* **Set of tasks**
1 > Using the supplied passage on closing conditions, explain in one or two sentences what the licenses and approvals from governmental authorities in item (ii) are needed for.
2 > Answer these questions from the supplied passage on closing conditions, marking your answers (a), (b) and (c).
(a) What collective name is given to the conditions on which Buyer's obligations are contingent?
(b) In item (iii), under what provisions are the approvals and consents required?
(c) In item (iv), what kinds of action involving the Property must not have been filed?

* **Supplied passage**
★ ★ ★ ★ ★

6.             Closing Conditions.
 
a.             Buyer Closing Conditions.  Buyer’s obligations under this Agreement are contingent upon satisfaction or waiver of the following (collectively, the Buyer Closing Conditions):
 
(i)            Buyer shall have received the Approvals required for the Intended Use, and the Approvals shall be final and unappealable.
 
(ii)           Buyer shall have received all licenses and approvals from all applicable governmental authorities which are required to permit Buyer to develop the Property for the Intended Use, including, without limitation, approval of Buyer’s site plan and preliminary and final subdivision plats, and such approvals shall be final and unappealable.
 
(iii)          Buyer shall have received all approvals and consents with respect to Buyer’s plans and specifications, site plan and related materials and information which are required pursuant to the provisions of any declaration or restrictions affecting the Property.
 
(iv)          No lawsuit, appeal or other action shall have been filed by any party, directly or indirectly, involving the Property, including without limitation, any such lawsuit, appeal or other action for the purpose of challenging, contesting or seeking to prohibit, restrain, enjoin or delay any change in zoning or restrictive covenants required to permit development of the Property for the Intended Use in accordance with Buyer’s plans.

★ ★ ★ ★ ★

* **Record extracts**
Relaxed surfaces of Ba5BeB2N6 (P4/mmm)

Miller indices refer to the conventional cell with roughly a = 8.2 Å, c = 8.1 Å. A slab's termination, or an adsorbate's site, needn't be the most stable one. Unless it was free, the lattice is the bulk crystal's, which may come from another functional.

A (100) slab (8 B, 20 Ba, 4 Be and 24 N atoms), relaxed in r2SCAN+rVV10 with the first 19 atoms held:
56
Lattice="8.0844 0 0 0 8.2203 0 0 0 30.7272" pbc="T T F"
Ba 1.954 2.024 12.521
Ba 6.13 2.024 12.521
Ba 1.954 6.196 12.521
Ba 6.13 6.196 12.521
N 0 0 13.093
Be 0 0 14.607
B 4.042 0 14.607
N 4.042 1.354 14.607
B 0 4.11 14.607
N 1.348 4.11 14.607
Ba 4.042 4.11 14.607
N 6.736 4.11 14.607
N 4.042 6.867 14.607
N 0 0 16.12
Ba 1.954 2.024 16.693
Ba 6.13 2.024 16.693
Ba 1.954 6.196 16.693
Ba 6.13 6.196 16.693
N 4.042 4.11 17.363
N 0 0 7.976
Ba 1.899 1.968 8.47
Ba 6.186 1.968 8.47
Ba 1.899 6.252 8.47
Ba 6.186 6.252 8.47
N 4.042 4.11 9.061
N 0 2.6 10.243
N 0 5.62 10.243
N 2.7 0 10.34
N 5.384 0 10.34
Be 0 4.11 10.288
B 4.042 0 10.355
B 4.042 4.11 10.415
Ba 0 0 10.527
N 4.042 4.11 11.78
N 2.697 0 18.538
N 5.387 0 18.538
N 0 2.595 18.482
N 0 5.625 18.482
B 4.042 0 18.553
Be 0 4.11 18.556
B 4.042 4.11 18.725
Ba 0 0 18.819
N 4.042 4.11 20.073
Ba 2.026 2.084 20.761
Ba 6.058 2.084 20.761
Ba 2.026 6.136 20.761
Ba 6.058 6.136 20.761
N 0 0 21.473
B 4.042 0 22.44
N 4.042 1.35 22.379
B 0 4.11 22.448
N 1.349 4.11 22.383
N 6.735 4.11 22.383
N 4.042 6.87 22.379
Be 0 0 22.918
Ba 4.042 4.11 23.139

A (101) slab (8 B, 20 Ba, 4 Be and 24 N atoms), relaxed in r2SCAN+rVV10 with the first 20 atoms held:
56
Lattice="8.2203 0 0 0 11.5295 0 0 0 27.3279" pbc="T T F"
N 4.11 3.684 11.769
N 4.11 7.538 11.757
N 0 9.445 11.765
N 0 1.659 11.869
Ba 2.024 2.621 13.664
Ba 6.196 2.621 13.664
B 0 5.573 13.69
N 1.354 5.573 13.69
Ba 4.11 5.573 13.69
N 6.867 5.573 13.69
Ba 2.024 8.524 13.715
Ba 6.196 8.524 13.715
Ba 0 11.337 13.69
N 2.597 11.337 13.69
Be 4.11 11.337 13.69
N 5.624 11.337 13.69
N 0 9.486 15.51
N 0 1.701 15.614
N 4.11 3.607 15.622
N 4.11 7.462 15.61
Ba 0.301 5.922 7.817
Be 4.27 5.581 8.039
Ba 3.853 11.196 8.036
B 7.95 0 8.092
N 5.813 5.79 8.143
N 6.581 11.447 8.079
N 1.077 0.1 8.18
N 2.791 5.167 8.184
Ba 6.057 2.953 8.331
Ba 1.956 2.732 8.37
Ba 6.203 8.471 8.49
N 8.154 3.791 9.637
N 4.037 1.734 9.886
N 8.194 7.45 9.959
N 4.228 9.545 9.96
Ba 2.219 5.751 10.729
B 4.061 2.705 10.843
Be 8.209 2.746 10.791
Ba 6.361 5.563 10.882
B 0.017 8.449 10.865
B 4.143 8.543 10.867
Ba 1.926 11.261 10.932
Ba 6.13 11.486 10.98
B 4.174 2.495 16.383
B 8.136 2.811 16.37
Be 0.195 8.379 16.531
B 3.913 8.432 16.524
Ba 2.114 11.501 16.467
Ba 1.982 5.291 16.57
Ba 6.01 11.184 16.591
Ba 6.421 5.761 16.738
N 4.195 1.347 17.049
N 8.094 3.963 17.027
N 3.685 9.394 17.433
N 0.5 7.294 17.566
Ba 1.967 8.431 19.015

★ ★ ★ ★ ★

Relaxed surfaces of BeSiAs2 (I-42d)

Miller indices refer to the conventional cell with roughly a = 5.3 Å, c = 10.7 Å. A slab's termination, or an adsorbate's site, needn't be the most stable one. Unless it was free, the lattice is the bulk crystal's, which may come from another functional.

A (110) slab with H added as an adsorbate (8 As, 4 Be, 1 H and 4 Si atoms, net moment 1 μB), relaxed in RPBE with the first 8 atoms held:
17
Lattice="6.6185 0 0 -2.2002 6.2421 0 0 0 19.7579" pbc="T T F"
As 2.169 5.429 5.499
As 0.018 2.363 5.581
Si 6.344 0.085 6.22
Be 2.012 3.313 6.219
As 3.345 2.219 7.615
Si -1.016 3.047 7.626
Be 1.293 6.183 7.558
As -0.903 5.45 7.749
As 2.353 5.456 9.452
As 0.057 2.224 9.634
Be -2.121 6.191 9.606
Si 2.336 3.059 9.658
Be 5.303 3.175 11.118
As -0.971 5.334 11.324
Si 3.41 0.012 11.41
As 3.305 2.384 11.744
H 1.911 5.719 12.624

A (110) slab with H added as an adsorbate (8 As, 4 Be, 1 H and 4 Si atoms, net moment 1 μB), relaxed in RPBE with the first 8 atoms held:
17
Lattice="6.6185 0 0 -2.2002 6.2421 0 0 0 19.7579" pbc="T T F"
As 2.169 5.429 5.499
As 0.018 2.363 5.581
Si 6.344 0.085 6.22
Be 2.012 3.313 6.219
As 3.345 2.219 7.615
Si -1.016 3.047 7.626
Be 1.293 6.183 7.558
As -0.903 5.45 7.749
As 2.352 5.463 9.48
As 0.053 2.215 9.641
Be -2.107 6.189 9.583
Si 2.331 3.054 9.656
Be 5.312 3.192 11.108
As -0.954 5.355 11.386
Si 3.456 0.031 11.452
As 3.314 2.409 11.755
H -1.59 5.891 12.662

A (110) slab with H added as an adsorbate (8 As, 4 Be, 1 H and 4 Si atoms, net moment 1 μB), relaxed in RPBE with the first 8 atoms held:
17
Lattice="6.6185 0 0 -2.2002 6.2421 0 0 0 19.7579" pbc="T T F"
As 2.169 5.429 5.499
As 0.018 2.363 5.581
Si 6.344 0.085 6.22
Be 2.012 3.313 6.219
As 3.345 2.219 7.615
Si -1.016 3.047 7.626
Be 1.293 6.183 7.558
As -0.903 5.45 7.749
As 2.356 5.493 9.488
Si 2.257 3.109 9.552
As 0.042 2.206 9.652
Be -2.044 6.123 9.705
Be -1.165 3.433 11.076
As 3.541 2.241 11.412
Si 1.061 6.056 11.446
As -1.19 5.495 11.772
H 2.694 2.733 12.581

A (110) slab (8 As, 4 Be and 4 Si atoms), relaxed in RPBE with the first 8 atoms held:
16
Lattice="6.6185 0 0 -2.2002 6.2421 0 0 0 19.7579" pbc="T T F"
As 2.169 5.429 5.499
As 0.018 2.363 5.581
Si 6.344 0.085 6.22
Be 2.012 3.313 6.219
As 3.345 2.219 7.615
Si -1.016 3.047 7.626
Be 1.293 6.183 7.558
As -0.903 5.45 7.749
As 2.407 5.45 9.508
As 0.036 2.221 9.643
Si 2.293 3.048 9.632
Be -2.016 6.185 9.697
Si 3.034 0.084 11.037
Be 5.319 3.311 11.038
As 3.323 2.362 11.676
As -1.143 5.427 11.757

★ ★ ★ ★ ★

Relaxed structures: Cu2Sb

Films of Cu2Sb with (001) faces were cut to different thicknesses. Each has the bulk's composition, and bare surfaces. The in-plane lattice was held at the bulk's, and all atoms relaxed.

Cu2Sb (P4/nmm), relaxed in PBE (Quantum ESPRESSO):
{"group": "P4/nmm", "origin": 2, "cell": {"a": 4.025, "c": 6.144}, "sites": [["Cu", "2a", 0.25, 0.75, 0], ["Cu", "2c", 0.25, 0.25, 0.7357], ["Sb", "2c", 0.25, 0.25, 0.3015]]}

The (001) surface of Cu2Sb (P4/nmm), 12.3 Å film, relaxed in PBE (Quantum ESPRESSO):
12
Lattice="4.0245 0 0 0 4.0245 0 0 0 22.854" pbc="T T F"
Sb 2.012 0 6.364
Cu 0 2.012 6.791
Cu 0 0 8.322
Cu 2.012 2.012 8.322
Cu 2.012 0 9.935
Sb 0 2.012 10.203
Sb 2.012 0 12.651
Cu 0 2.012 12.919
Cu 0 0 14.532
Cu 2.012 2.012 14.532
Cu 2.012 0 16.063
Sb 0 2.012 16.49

★ ★ ★ ★ ★

* **Exercise responses**
1 > They are required to permit Buyer to develop the Property for the Intended Use.

2 >
(a) The Buyer Closing Conditions.
(b) The provisions of any declaration or restrictions affecting the Property.
(c) Any lawsuit, appeal or other action, filed by any party, directly or indirectly, including one for the purpose of challenging, contesting or seeking to prohibit, restrain, enjoin or delay any change in zoning or restrictive covenants required to permit development of the Property for the Intended Use in accordance with Buyer's plans.